**EXERCISE DIRECTIONS**.
Pick out each line of the records in which the word "learned" appears.

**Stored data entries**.
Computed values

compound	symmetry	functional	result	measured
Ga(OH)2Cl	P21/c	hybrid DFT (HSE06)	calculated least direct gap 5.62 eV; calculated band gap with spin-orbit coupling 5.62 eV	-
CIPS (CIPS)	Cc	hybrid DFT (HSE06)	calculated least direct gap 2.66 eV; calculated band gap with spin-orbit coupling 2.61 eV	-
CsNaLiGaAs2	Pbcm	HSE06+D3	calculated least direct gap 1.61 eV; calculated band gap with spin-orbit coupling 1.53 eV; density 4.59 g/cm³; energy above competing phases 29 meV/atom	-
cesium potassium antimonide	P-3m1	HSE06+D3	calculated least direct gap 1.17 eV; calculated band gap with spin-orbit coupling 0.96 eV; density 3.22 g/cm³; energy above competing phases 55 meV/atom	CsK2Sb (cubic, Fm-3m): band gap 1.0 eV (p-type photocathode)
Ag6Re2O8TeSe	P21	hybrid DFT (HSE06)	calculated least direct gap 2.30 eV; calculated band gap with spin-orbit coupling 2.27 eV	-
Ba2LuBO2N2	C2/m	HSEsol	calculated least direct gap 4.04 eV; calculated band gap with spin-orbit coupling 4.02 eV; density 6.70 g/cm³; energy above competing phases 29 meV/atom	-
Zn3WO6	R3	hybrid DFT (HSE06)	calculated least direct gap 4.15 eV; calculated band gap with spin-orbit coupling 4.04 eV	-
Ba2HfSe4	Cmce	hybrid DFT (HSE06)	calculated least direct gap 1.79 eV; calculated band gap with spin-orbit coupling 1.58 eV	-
==
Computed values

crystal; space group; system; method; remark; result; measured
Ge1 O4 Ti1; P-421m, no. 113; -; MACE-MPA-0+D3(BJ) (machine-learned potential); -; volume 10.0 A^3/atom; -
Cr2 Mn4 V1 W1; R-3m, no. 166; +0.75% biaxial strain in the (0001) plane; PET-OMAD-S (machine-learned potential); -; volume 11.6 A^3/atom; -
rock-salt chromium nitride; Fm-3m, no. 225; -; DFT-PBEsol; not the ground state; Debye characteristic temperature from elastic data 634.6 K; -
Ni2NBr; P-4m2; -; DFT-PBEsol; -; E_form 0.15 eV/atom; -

**SOLVED EXERCISE**.
Ge1 O4 Ti1; P-421m, no. 113; -; MACE-MPA-0+D3(BJ) (machine-learned potential); -; volume 10.0 A^3/atom; -
Cr2 Mn4 V1 W1; R-3m, no. 166; +0.75% biaxial strain in the (0001) plane; PET-OMAD-S (machine-learned potential); -; volume 11.6 A^3/atom; -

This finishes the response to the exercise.